__Work instructions__: Read the records below and copy each line that contains "remark".

__Stored data__:
━━━━━━━━━━━━━━━━

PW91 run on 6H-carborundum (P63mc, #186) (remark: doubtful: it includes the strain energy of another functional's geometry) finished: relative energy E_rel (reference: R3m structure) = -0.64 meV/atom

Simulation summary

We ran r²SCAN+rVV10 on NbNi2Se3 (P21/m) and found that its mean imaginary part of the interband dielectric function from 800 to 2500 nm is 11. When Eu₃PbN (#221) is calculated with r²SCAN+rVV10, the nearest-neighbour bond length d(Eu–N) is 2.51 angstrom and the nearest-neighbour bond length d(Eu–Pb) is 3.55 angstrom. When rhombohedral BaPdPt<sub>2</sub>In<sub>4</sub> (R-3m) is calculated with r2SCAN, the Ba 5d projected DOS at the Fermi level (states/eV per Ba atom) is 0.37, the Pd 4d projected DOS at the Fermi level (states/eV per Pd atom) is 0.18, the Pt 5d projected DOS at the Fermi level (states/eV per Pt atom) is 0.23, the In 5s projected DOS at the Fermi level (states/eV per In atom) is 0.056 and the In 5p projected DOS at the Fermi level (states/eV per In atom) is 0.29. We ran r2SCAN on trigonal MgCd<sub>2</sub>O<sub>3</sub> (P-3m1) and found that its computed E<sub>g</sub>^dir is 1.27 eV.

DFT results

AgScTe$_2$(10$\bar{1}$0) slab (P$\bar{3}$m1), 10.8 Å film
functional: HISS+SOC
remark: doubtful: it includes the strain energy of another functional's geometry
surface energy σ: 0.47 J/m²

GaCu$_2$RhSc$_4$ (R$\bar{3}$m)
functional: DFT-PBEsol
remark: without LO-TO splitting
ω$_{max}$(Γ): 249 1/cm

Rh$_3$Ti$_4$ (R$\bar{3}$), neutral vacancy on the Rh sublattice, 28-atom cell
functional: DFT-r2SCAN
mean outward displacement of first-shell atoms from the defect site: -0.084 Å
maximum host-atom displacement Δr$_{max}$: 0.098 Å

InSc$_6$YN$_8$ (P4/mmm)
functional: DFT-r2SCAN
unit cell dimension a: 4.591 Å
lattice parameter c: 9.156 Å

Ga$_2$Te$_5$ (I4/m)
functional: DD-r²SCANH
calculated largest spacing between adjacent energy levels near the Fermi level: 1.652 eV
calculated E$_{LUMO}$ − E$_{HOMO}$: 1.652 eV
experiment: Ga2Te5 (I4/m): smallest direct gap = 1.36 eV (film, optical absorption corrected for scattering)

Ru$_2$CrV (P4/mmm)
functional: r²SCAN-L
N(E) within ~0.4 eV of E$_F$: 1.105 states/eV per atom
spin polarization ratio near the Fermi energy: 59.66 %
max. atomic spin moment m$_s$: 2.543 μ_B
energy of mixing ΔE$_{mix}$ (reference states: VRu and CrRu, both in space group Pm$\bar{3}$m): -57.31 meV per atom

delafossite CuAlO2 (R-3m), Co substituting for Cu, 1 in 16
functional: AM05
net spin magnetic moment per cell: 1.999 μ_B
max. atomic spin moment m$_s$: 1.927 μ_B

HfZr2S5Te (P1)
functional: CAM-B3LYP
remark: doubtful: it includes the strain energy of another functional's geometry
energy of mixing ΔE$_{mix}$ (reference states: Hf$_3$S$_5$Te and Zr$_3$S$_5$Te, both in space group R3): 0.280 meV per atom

━━━━━━━━━━━━━━━━

__The completed task__:
PW91 run on 6H-carborundum (P63mc, #186) (remark: doubtful: it includes the strain energy of another functional's geometry) finished: relative energy E_rel (reference: R3m structure) = -0.64 meV/atom
remark: doubtful: it includes the strain energy of another functional's geometry
remark: without LO-TO splitting
remark: doubtful: it includes the strain energy of another functional's geometry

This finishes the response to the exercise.